In my habilitation, I return to the old question of what characterises stories in terms of content and how they are formally told. Against the generalising tendency of narratology to grasp storytelling in the abstract singular and to insert the no less uniform content of "story" (story, fable, histoire, etc.), I put forward a less general concept, namely this: Stories are specific concatenations of beginnings, middles and ends, whereby the unity resulting from their concatenation does not denote a wholeness at rest in itself, nor a mere linear sequence, but rather an interaction of discrete operations. These operations are carried out narratively and are called—terminologically consistent—"beginning", "ending" and "mediating" or "continuing". The fact that these are verbs, or rather words of time, is the crux of the matter. For stories, by being told, become forms of the course and execution of time and, by being objectified in writing, they are, as it were, memories of time. My main point of departure and application is therefore to temporalise the concept of history on the one hand and to pluralise it on the other.
This approach has models: Marcel Proust, for example, wrote a seven-volume novel on the connection between time and narrative; Paul Ricoeur then theoretically illuminated their interaction in three groundbreaking volumes. And recently, too, we have heard more often that we should return "to time as the focus and horizon of all our thinking" (David Wood and Mark Currie), as has happened in literary studies, where there is now an increasing tendency to consider the interplay of time and representation, for example in the sign of an "aesthetic proper time". First and last, however, the approach of understanding stories as an interplay of beginning, ending and continuing goes back to Aristotle's Poetics, where, apart from a few brittle formal-logical indications, it is hardly explained and, moreover, teleologically charged.

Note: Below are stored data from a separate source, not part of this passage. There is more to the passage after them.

Relaxed structures: Sc2CF2

The amount of Si in Sc2CF2 was varied, by putting it in place of one C atom in cells of 60, 40 and 20 atoms. In each cell the atoms and the lattice relaxed.

Sc2CF2 (P-3m1), relaxed in HSE06+D3 (VASP):
{"group": "P-3m1", "cell": {"a": 3.281, "c": 6.767}, "sites": [["C", "1a", 0, 0, 0], ["F", "2d", "1/3", "2/3", 0.6505], ["Sc", "2d", "1/3", "2/3", 0.1852]]}

Sc2CF2 (P-3m1), relaxed in rVV10 (our DFT code):
{"group": "P-3m1", "cell": {"a": 3.32, "c": 6.614}, "sites": [["C", "1a", 0, 0, 0], ["F", "2d", "1/3", "2/3", 0.6413], ["Sc", "2d", "1/3", "2/3", 0.1916]]}

Sc2CF2 (P-3m1), relaxed in LDA (Quantum ESPRESSO):
{"group": "P-3m1", "cell": {"a": 3.253, "c": 6.313}, "sites": [["C", "1a", 0, 0, 0], ["F", "2d", "1/3", "2/3", 0.6354], ["Sc", "2d", "1/3", "2/3", 0.1974]]}

Sc2CF2 (P-3m1), relaxed in r2SCAN+D3(BJ)-ATM (our DFT code):
{"group": "P-3m1", "cell": {"a": 3.294, "c": 6.525}, "sites": [["C", "1a", 0, 0, 0], ["F", "2d", "1/3", "2/3", 0.6404], ["Sc", "2d", "1/3", "2/3", 0.1928]]}

Si substituting for C in Sc2CF2 (P-3m1), 8.33% Si, relaxed in HSE06+D3 (VASP):
{"group": "R-3", "cell": {"a": 11.497, "c": 20.006}, "sites": [["C", "6c", 0, 0, 0.3307], ["C", "9e", 0, 0.5, 0], ["C", "18f", 0.0032, 0.502, 0.3343], ["F", "18f", 0.0002, 0.8268, 0.8803], ["F", "18f", 0.0005, 0.1689, 0.7863], ["F", "18f", 0.0008, 0.8362, 0.5507], ["F", "18f", 0.0041, 0.6602, 0.1188], ["Sc", "18f", 0.0001, 0.1789, 0.9308], ["Sc", "18f", 0.0005, 0.6659, 0.2716], ["Sc", "18f", 0.0011, 0.8362, 0.3942], ["Sc", "18f", 0.0015, 0.1665, 0.2697], ["Si", "3a", 0, 0, 0]]}

Si substituting for C in Sc2CF2 (P-3m1), 8.33% Si, relaxed in rVV10 (our DFT code):
{"group": "R-3", "cell": {"a": 11.661, "c": 19.44}, "sites": [["C", "6c", 0, 0, 0.3285], ["C", "9e", 0, 0.5, 0], ["C", "18f", 0.0032, 0.5023, 0.3351], ["F", "18f", 0.0001, 0.8268, 0.8767], ["F", "18f", 0.0005, 0.1708, 0.7912], ["F", "18f", 0.0009, 0.8378, 0.5482], ["F", "18f", 0.0057, 0.6798, 0.4552], ["Sc", "18f", 0.0006, 0.179, 0.9277], ["Sc", "18f", 0.001, 0.8366, 0.3953], ["Sc", "18f", 0.0011, 0.669, 0.6028], ["Sc", "18f", 0.0016, 0.167, 0.266], ["Si", "3a", 0, 0, 0]]}

Si substituting for C in Sc2CF2 (P-3m1), 8.33% Si, relaxed in r2SCAN+D3(BJ) (our DFT code):
{"group": "R-3", "cell": {"a": 11.61, "c": 18.824}, "sites": [["C", "6c", 0, 0, 0.3265], ["C", "9e", 0, 0.5, 0], ["C", "18f", 0.0033, 0.5025, 0.3358], ["F", "18f", 0.0001, 0.8264, 0.8741], ["F", "18f", 0.0004, 0.1726, 0.7938], ["F", "18f", 0.001, 0.8394, 0.5476], ["F", "18f", 0.0048, 0.6817, 0.4566], ["Sc", "18f", 0.0007, 0.1794, 0.9261], ["Sc", "18f", 0.001, 0.8371, 0.3955], ["Sc", "18f", 0.0015, 0.6702, 0.6013], ["Sc", "18f", 0.0018, 0.1676, 0.2632], ["Si", "3a", 0, 0, 0]]}

Si substituting for C in Sc2CF2 (P-3m1), 8.33% Si, relaxed in r2SCAN+D3(BJ)-ATM (our DFT code):
{"group": "R-3", "cell": {"a": 11.611, "c": 18.917}, "sites": [["C", "6c", 0, 0, 0.3267], ["C", "9e", 0, 0.5, 0], ["C", "18f", 0.0033, 0.5025, 0.3358], ["F", "18f", 0, 0.8263, 0.8745], ["F", "18f", 0.0004, 0.1724, 0.7934], ["F", "18f", 0.001, 0.8392, 0.5479], ["F", "18f", 0.0049, 0.6815, 0.4563], ["Sc", "18f", 0.0007, 0.1794, 0.9263], ["Sc", "18f", 0.001, 0.8371, 0.3954], ["Sc", "18f", 0.0015, 0.67, 0.6016], ["Sc", "18f", 0.0018, 0.1675, 0.2636], ["Si", "3a", 0, 0, 0]]}

Si substituting for C in Sc2CF2 (P-3m1), 12.5% Si, relaxed in HSE06+D3 (VASP):
{"group": "C2/m", "cell": {"a": 11.576, "b": 13.352, "c": 8.78, "beta": 131.23}, "sites": [["C", "2b", 0, 0.5, 0], ["C", "4g", 0, 0.2519, 0], ["C", "8j", 0.2473, 0.3749, 0.9996], ["F", "4i", 0.148, 0.5, 0.6401], ["F", "4i", 0.1579, 0, 0.6347], ["F", "8j", 0.0947, 0.1305, 0.3591], ["F", "8j", 0.0955, 0.3736, 0.3595], ["F", "8j", 0.1507, 0.2446, 0.6438], ["Sc", "4i", 0.0729, 0.5, 0.8112], ["Sc", "4i", 0.0754, 0, 0.7931], ["Sc", "8j", 0.0722, 0.2485, 0.8151], ["Sc", "8j", 0.1748, 0.3754, 0.187], ["Sc", "8j", 0.1951, 0.1332, 0.2103], ["Si", "2a", 0, 0, 0]]}

Si substituting for C in Sc2CF2 (P-3m1), 12.5% Si, relaxed in rVV10 (our DFT code):
{"group": "C2/m", "cell": {"a": 11.74, "b": 13.542, "c": 8.714, "beta": 132.34}, "sites": [["C", "2b", 0, 0.5, 0], ["C", "4g", 0, 0.2522, 0], ["C", "8j", 0.247, 0.3751, 0.9994], ["F", "4i", 0.1446, 0.5, 0.6316], ["F", "4i", 0.1521, 0, 0.6233], ["F", "8j", 0.0989, 0.1306, 0.3671], ["F", "8j", 0.1009, 0.3731, 0.3712], ["F", "8j", 0.1464, 0.2446, 0.6363], ["Sc", "4i", 0.0698, 0.5, 0.8046], ["Sc", "4i", 0.0712, 0, 0.7854], ["Sc", "8j", 0.0695, 0.2486, 0.8093], ["Sc", "8j", 0.1783, 0.3753, 0.1938], ["Sc", "8j", 0.1991, 0.133, 0.2191], ["Si", "2a", 0, 0, 0]]}

Si substituting for C in Sc2CF2 (P-3m1), 12.5% Si, relaxed in r2SCAN+D3(BJ) (our DFT code):
{"group": "C2/m", "cell": {"a": 11.685, "b": 13.477, "c": 8.556, "beta": 133.03}, "sites": [["C", "2b", 0, 0.5, 0], ["C", "4g", 0, 0.2524, 0], ["C", "8j", 0.2468, 0.3753, 0.9991], ["F", "4i", 0.1426, 0.5, 0.6263], ["F", "4i", 0.1492, 0, 0.6181], ["F", "8j", 0.1013, 0.1309, 0.3721], ["F", "8j", 0.1035, 0.3726, 0.377], ["F", "8j", 0.1447, 0.2448, 0.6332], ["Sc", "4i", 0.0677, 0.5, 0.8], ["Sc", "4i", 0.0693, 0, 0.7818], ["Sc", "8j", 0.0677, 0.2484, 0.8057], ["Sc", "8j", 0.1804, 0.3752, 0.1977], ["Sc", "8j", 0.2012, 0.1331, 0.2236], ["Si", "2a", 0, 0, 0]]}

Si substituting for C in Sc2CF2 (P-3m1), 12.5% Si, relaxed in r2SCAN+D3(BJ)-ATM (our DFT code):
{"group": "C2/m", "cell": {"a": 11.682, "b": 13.474, "c": 8.585, "beta": 132.87}, "sites": [["C", "2b", 0, 0.5, 0], ["C", "4g", 0, 0.2523, 0], ["C", "8j", 0.2469, 0.3752, 0.9993], ["F", "4i", 0.143, 0.5, 0.6278], ["F", "4i", 0.15, 0, 0.6196], ["F", "8j", 0.1008, 0.1308, 0.3709], ["F", "8j", 0.1028, 0.3727, 0.3754], ["F", "8j", 0.1451, 0.2449, 0.6341], ["Sc", "4i", 0.0682, 0.5, 0.8012], ["Sc", "4i", 0.0697, 0, 0.7826], ["Sc", "8j", 0.0681, 0.2485, 0.8064], ["Sc", "8j", 0.1799, 0.3752, 0.1968], ["Sc", "8j", 0.2008, 0.133, 0.2224], ["Si", "2a", 0, 0, 0]]}

Si substituting for C in Sc2CF2 (P-3m1), 25% Si, relaxed in HSE06+D3 (VASP):
{"group": "P-3m1", "cell": {"a": 6.916, "c": 6.149}, "sites": [["C", "3e", 0, 0.5, 0], ["F", "2d", "1/3", "2/3", 0.374], ["F", "6i", 0.1734, 0.3469, 0.6174], ["Sc", "2d", "1/3", "2/3", 0.8049], ["Sc", "6i", 0.1758, 0.3515, 0.2187], ["Si", "1a", 0, 0, 0]]}

Si substituting for C in Sc2CF2 (P-3m1), 25% Si, relaxed in rVV10 (our DFT code):
{"group": "P-3m1", "cell": {"a": 6.977, "c": 6.183}, "sites": [["C", "3e", 0, 0.5, 0], ["F", "2d", "1/3", "2/3", 0.3765], ["F", "6i", 0.1728, 0.3456, 0.6175], ["Sc", "2d", "1/3", "2/3", 0.8041], ["Sc", "6i", 0.1756, 0.3511, 0.2205], ["Si", "1a", 0, 0, 0]]}

Si substituting for C in Sc2CF2 (P-3m1), 25% Si, relaxed in r2SCAN+D3(BJ) (our DFT code):
{"group": "P-3m1", "cell": {"a": 6.93, "c": 6.067}, "sites": [["C", "3e", 0, 0.5, 0], ["F", "2d", "1/3", "2/3", 0.6221], ["F", "6i", 0.1729, 0.3459, 0.3853], ["Sc", "2d", "1/3", "2/3", 0.1985], ["Sc", "6i", 0.1757, 0.3514, 0.7775], ["Si", "1a", 0, 0, 0]]}

Si substituting for C in Sc2CF2 (P-3m1), 25% Si, relaxed in LDA (Quantum ESPRESSO):
{"group": "P-3m1", "cell": {"a": 6.812, "c": 5.99}, "sites": [["C", "3e", 0, 0.5, 0], ["F", "2d", "1/3", "2/3", 0.6186], ["F", "6i", 0.172, 0.3441, 0.3842], ["Sc", "2d", "1/3", "2/3", 0.1991], ["Sc", "6i", 0.1757, 0.3513, 0.7758], ["Si", "1a", 0, 0, 0]]}

Si substituting for C in Sc2CF2 (P-3m1), 25% Si, relaxed in r2SCAN+D3(BJ)-ATM (our DFT code):
{"group": "P-3m1", "cell": {"a": 6.937, "c": 6.074}, "sites": [["C", "3e", 0, 0.5, 0], ["F", "2d", "1/3", "2/3", 0.6225], ["F", "6i", 0.173, 0.3461, 0.3854], ["Sc", "2d", "1/3", "2/3", 0.1984], ["Sc", "6i", 0.1757, 0.3514, 0.7775], ["Si", "1a", 0, 0, 0]]}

More important than the proof of models, however, are undoubtedly the consequences that result from the chosen approach. Of these, I see two, two working hypotheses that have not yet been consistently tested in narratology:

(1) There can be no general theory of narrative, but only diverse constructions of history, at best a typology of them.

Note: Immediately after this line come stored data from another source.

Relaxed structures: BaTeO4

In BaTeO4, one O atom in 32 (site 2 of 4) was replaced by P or S. All runs used one cell of 48 atoms, in which the atoms and the lattice relaxed.

BaTeO4 (P21/c), relaxed in HSE06:
{"group": "P2_1/c", "cell": {"a": 5.965, "b": 5.058, "c": 14.716, "beta": 112.46}, "sites": [["Ba", "4e", 0.159, 0.2201, 0.1643], ["O", "4e", 0.1229, 0.1443, 0.3462], ["O", "4e", 0.2868, 0.5705, 0.4659], ["O", "4e", 0.3796, 0.0732, 0.5467], ["O", "4e", 0.4799, 0.6376, 0.6655], ["Te", "4e", 0.4257, 0.2496, 0.4336]]}

BaTeO4 (P21/c), relaxed in PBEsol:
{"group": "P2_1/c", "cell": {"a": 5.917, "b": 5.055, "c": 14.483, "beta": 111.13}, "sites": [["Ba", "4e", 0.1536, 0.1978, 0.163], ["O", "4e", 0.1087, 0.1445, 0.3485], ["O", "4e", 0.282, 0.5697, 0.4717], ["O", "4e", 0.3842, 0.075, 0.5521], ["O", "4e", 0.4984, 0.6322, 0.6727], ["Te", "4e", 0.4185, 0.2493, 0.4322]]}

BaTeO4 (P21/c), relaxed in r2SCAN:
{"group": "P2_1/c", "cell": {"a": 5.958, "b": 5.045, "c": 14.497, "beta": 110.85}, "sites": [["Ba", "4e", 0.1523, 0.189, 0.162], ["O", "4e", 0.1091, 0.144, 0.3528], ["O", "4e", 0.286, 0.5688, 0.4742], ["O", "4e", 0.3911, 0.0747, 0.5536], ["O", "4e", 0.4917, 0.1305, 0.8272], ["Te", "4e", 0.4165, 0.2492, 0.4329]]}

P substituting for O (site 2 of 4) in BaTeO4 (P21/c), 1 in 32, spin-polarized, relaxed in HSE06:
48
Lattice="-6.0017 5.1497 0.1428 -5.9272 -5.0628 0.1138 0.3525 0.034 13.7458" pbc="T T T"
O -3.926 -2.228 0.632
O -1.883 -0.304 0.555
O -7.802 -0.266 0.779
O -3.871 3.049 0.799
Te -2.904 1.333 1.025
Te -8.864 1.324 1.187
O -7.546 -3.24 2.358
O -4.063 0.732 2.362
Ba -5.943 3.899 2.374
Ba -5.791 -1.3 2.455
O -10.094 0.786 2.456
O -7.675 1.893 2.478
O -0.996 -0.582 4.656
Ba -2.849 1.341 4.688
O -6.997 -0.783 4.815
Ba -8.86 1.156 4.828
O -4.524 3.485 4.805
O -4.547 -1.876 4.907
Te -5.796 -1.289 6.127
Te -5.809 3.941 6.055
O -6.777 2.237 6.229
O -4.768 0.369 6.447
O -6.842 -2.899 6.504
O -10.737 0.497 6.647
O -0.9 -0.389 7.391
O -6.895 -0.3 7.486
O -4.816 2.981 7.508
O -4.835 -2.139 7.679
Te -5.887 1.359 7.776
Te -5.822 -3.823 7.956
O -7.224 1.973 8.9
O -7.088 -3.331 9.218
Ba -2.846 -0.998 9.156
O -4.764 0.854 9.159
Ba -8.739 -1.177 9.367
O -10.641 0.7 9.368
Ba -6.184 1.867 11.257
O -3.477 -2.215 11.515
O -1.272 -0.785 11.583
Ba -5.564 -3.769 11.671
O -7.444 -0.507 11.729
O -3.892 3.298 11.776
Te -2.526 -1.335 12.862
Te -8.539 -1.137 13.086
P -4.139 0.482 13.085
O -7.486 -2.762 13.348
O -9.568 0.474 13.476
O -7.421 2.308 13.537

P substituting for O (site 2 of 4) in BaTeO4 (P21/c), 1 in 32, spin-polarized, relaxed in PBEsol:
48
Lattice="-5.9522 5.1561 0.1621 -5.8729 -5.0631 0.138 0.2997 0.0272 13.7094" pbc="T T T"
O -3.95 -2.216 0.595
O -1.834 -0.308 0.583
O -7.705 -0.25 0.831
O -3.863 3.067 0.831
Te -2.894 1.324 1.061
Te -8.805 1.348 1.217
O -4.094 0.722 2.391
Ba -5.903 3.885 2.379
O -7.493 -3.26 2.46
Ba -5.726 -1.362 2.467
O -10.081 0.83 2.48
O -7.635 1.926 2.545
O -1.008 -0.557 4.597
Ba -2.856 1.335 4.697
O -6.965 -0.811 4.79
Ba -8.809 1.109 4.837
O -4.457 3.524 4.77
O -4.49 -1.904 4.909
Te -5.772 3.953 6.029
Te -5.761 -1.306 6.128
O -6.749 2.229 6.181
O -6.838 -2.914 6.526
O -4.708 0.356 6.467
O -10.623 0.508 6.69
O -0.947 -0.407 7.361
O -6.906 -0.3 7.483
O -4.762 2.983 7.496
O -4.801 -2.137 7.728
Te -5.876 1.368 7.779
Te -5.794 -3.84 7.992
O -7.24 2.005 8.887
Ba -2.838 -0.936 9.144
O -4.756 0.88 9.197
O -7.092 -3.367 9.263
Ba -8.702 -1.204 9.374
O -10.57 0.666 9.443
Ba -6.219 1.877 11.235
O -3.455 -2.222 11.429
O -1.25 -0.761 11.535
Ba -5.561 -3.717 11.671
O -7.397 -0.521 11.701
O -3.886 3.201 11.741
Te -2.542 -1.309 12.809
P -4.177 0.515 13.042
Te -8.494 -1.152 13.084
O -7.399 -2.759 13.392
O -9.559 0.467 13.437
O -7.369 2.326 13.54

P substituting for O (site 2 of 4) in BaTeO4 (P21/c), 1 in 32, spin-polarized, relaxed in r2SCAN:
48
Lattice="-5.9953 5.1498 0.2503 -5.9055 -5.0448 0.1925 0.1367 0.0707 13.7195" pbc="T T T"
O -3.978 -2.235 0.541
O -1.936 -0.313 0.738
O -3.921 3.071 0.796
O -7.795 -0.243 0.958
Te -2.982 1.342 1.112
Te -8.904 1.337 1.308
O -4.254 0.795 2.387
Ba -5.776 -1.44 2.479
O -10.227 0.81 2.507
Ba -5.923 3.718 2.465
O -7.686 -3.197 2.603
O -7.822 1.934 2.683
O -0.939 -0.575 4.577
O -6.916 -0.692 4.79
Ba -2.964 1.127 4.766
O -4.461 -1.793 5.025
Ba -8.931 1.053 4.97
O -4.472 3.452 5.002
Te -5.821 -1.255 6.169
Te -5.843 3.931 6.166
O -6.848 2.236 6.282
O -6.867 -2.89 6.448
O -4.81 0.389 6.647
O -10.749 0.496 6.916
O -1.066 -0.363 7.301
O -7.058 -0.296 7.461
O -4.982 2.988 7.727
O -4.959 -2.102 7.796
Te -6.068 1.35 7.894
Te -5.969 -3.781 8.015
O -7.491 1.93 8.95
Ba -2.971 -0.826 9.146
O -7.328 -3.268 9.185
O -5.048 0.793 9.342
Ba -8.847 -0.964 9.452
O -10.879 0.739 9.625
Ba -6.397 2.019 11.339
O -3.423 -2.173 11.441
Ba -5.731 -3.459 11.74
O -1.315 -0.597 11.708
O -3.977 3.264 11.735
O -7.489 -0.508 11.861
Te -2.638 -1.24 12.878
P -4.328 0.522 13.028
Te -8.676 -1.097 13.175
O -9.715 0.535 13.474
O -7.614 -2.705 13.56
O -7.542 2.396 13.73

(2) The literary genre and also quality of a story depends decisively on how, from where, with what and for what purpose it is respectively begun, ended and continued.

Since the two hypotheses focus on the respective specificity of narrative beginning, ending and continuing, their testing requires above all practical explication. The diversity of (literary) narration is to be demonstrated in different kinds of stories and developed from them by way of example. Covering as broad a spectrum as possible without getting lost in the material is the essential challenge of the work.
The stories I would like to approach in this way mainly include works by Goethe, Novalis and Richard Wagner as well as texts by Flaubert, Melville, Kafka, Proust, Max Frisch, Ingeborg Bachmann, Italo Calvino and Julian Barnes. In addition, there are myths of creation and the origin of the world as well as old and new apocalypses. Theoretically, my readings are based on Fichte, Hegel, Paul Ricoeur, Hayden White and, of course, on recent contributions to literary and narrative theory (Greg Currie, Albrecht Koschorke, Guido Mazzoni, Andrea Polaschegg, Brian Richardson, Richard Walsh).